At Daily Kos the number of links observed is the total number of connections over all authors. The maximum possible number of links between authors and readers is the product of the number of authors and the total number of active users. So we can calculate network density, and follow it over time.
Table 3 - the list of high impact diaries. The column headers are as follows.
- rank - order based on number of recommendations.
- nrec - number of recommendations
- ncom - number of comments
- tator - number of commenters or commenTators (ow, ... sorry, I know).
- cnx - number of connections, which is the total of commenters and recommenders, without duplication.
- impact - calculated currently using nrec and cnx
- Diary - a hyperlink to the Daily Kos diary displaying the title.
- Author - hyperlink to the diary authors Daily Kos home page.
- Time - post time shown as time of day for daily lists and date for weekend and weekly posts.
There is a very useful extension for the Firefox web browser, Tabletools that allows you to sort tables in place or copy for further examination in, for example, Excel.
Further thoughts on network density.
An example. If you went to a party attended by 100 people and on average everyone met or talked to ("connected with") 10 people, then the network density of the party would be the ratio of the meet ups that actually took place = 1000 = (100 * 10) to the number that could have taken place, = 9900 = (100 people * (100-1) other people. So that's 100/9900 or around 10%.
If you attended a party of 1000 people and everyone still on average met 10 people the network density would be (1000 * 10) / (1000 * 999) ~ 1%. Interesting!

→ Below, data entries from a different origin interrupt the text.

DFT results

RbKAgP (P21/m), neutral P vacancy (V(P)), cell size N_atoms = 32; r²SCAN (remark: doubtful: the moment doesn't fit the electron count, so bands are partly filled on this k-mesh); computed largest eigenvalue gap in the neighborhood of the Fermi level: 1.028 eV; computed energy separation between the highest filled and lowest empty states: 0.000 eV
LiHg2AlSe4 (I-4), neutral Hg-on-Li antisite (Hg(Li)), cell size N_atoms = 40; HSE; computed largest eigenvalue gap in the neighborhood of the Fermi level: 1.589 eV; computed energy separation between the highest filled and lowest empty states: 0.000 eV
GaS2 (P-1), Si-on-Ga substitution (Si(Ga)), sublattice concentration 1/12; HSE06+D3(BJ); computed largest eigenvalue gap in the neighborhood of the Fermi level: 1.727 eV; computed energy separation between the highest filled and lowest empty states: 0.000 eV
K4CdCl6 (R-3c), neutral Li at an interstitial site (Li(i)), cell size N_atoms = 44; DD-RSH-CAM (remark: doubtful: the k-mesh, or the interpolation on it, may be too coarse); computed largest eigenvalue gap in the neighborhood of the Fermi level: 5.966 eV
BaCrSeO6 (C2), neutral Ne interstitial, 27-atom cell; HSE; computed largest eigenvalue gap in the neighborhood of the Fermi level: 2.588 eV; computed energy separation between the highest filled and lowest empty states: 2.588 eV; total spin moment per cell: 6 Bohr magnetons; maximum spin magnetic moment on a single atom: 2.028 Bohr magnetons
ordered Mg0.2Cd0.2Hg0.6S (R3m), Br-on-S substitution (Br(S)) (next to 1 Cd and 3 Hg), sublattice concentration 1/20; HSE (remark: doubtful: the k-mesh, or the interpolation on it, may be too coarse); computed largest eigenvalue gap in the neighborhood of the Fermi level: 0.894 eV
tetragonal perovskite PbTiO3; WC; computed largest eigenvalue gap in the neighborhood of the Fermi level: 1.806 eV; computed energy separation between the highest filled and lowest empty states: 1.806 eV
HfTiSnS6, neutral Ti-on-Hf antisite in a sheet, 36-atom cell; HSE; computed largest eigenvalue gap in the neighborhood of the Fermi level: 1.364 eV; computed energy separation between the highest filled and lowest empty states: 1.364 eV
Ga5AlP5As (P3m1), neutral As-on-Ga antisite (As(Ga)) (site 3 of 5), cell size N_atoms = 48; HSE; computed largest eigenvalue gap in the neighborhood of the Fermi level: 0.497 eV; computed energy separation between the highest filled and lowest empty states: 0.497 eV
CsZn4P3 (P4/mmm), K-on-Cs substitution (K(Cs)), sublattice concentration 1/4; LC-ωPBE; computed largest eigenvalue gap in the neighborhood of the Fermi level: 5.198 eV; computed energy separation between the highest filled and lowest empty states: 5.198 eV
MgIn2Se4 (I-42m), S substituting for Se, 3.12% S; DD-RSH-CAM (remark: doubtful: the k-mesh, or the interpolation on it, may be too coarse); computed largest eigenvalue gap in the neighborhood of the Fermi level: 2.456 eV; computed energy separation between the highest filled and lowest empty states: 2.456 eV
AgGaSe2O8 (C2/m); HSE; computed largest eigenvalue gap in the neighborhood of the Fermi level: 3.208 eV; computed energy separation between the highest filled and lowest empty states: 3.208 eV
tetragonal SrMoO4, Re-on-Sr substitution (Re(Sr)), sublattice concentration 1/4; DD-RSH-CAM (remark: doubtful); computed largest eigenvalue gap in the neighborhood of the Fermi level: 3.475 eV
Sn7Si5 (Pm), neutral Sn-on-Si antisite (Sn(Si)) (site 4 of 5), cell size N_atoms = 24; HSE; computed largest eigenvalue gap in the neighborhood of the Fermi level: 0.553 eV; computed energy separation between the highest filled and lowest empty states: 0.553 eV
GeFCl (P1), neutral native Ge interstitial (Ge(i)), cell size N_atoms = 36; HSE; computed largest eigenvalue gap in the neighborhood of the Fermi level: 2.322 eV; computed energy separation between the highest filled and lowest empty states: 2.322 eV
gamma-InSe (R3m), Au substituting for In (site 2 of 2), 12.5% Au; rVV10; computed largest eigenvalue gap in the neighborhood of the Fermi level: 0.220 eV; computed energy separation between the highest filled and lowest empty states: 0.000 eV; vs measured: undoped InSe (γ, R3m): band gap = 1.25 eV (single crystal, 298 K, PL peak energy, exfoliated multilayer flake about 20 nm thick, photoluminescence)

Each attendee had (numerically) the same experience at both parties, but the network they were a part of at the large party was much more sparsely connected.
Network density is a number describing the party, not the party people.
Perhaps the next statistic to add to the report should be the one mentioned above, the average number of links per user, also called the degree, so we can have some insight into the average user experience. This is already available from the data at hand; average degree from the example data above is ~3 links per user = 9128/3015. I will add this to the report going forward!
Other network statistics of interest would be average distance between nodes, centrality of nodes, and overall network cohesion.
Timing
One aspect of events at daily kos that has not been paid much attention to so far is their time course. This has been due to lack of data, not lack of interest. I am now able to see the times of every recommendation and comment. It would be very interesting to establish the normal time course of commenting and recommendation during the few days of active life for each diary.
In case it isn't obvious, I'm very pleased and honored to have been given the opportunity and the access required to make possible these lists, whose only real justification for existence is as an aid for people who can't or don't wish to spend all their waking hours reading diaries and who may through the lists find diaries they might have otherwise missed. Each person contributes what they can when they can - diaries, comments, recommendations, and I hope I have helped make the fruits of their labors, accessible to all. A large number of people have helped and contributed to shaping the reports to their present form and I hope that help will continue going forward. As always, if there are errors or omissions I would appreciate your pointing them out.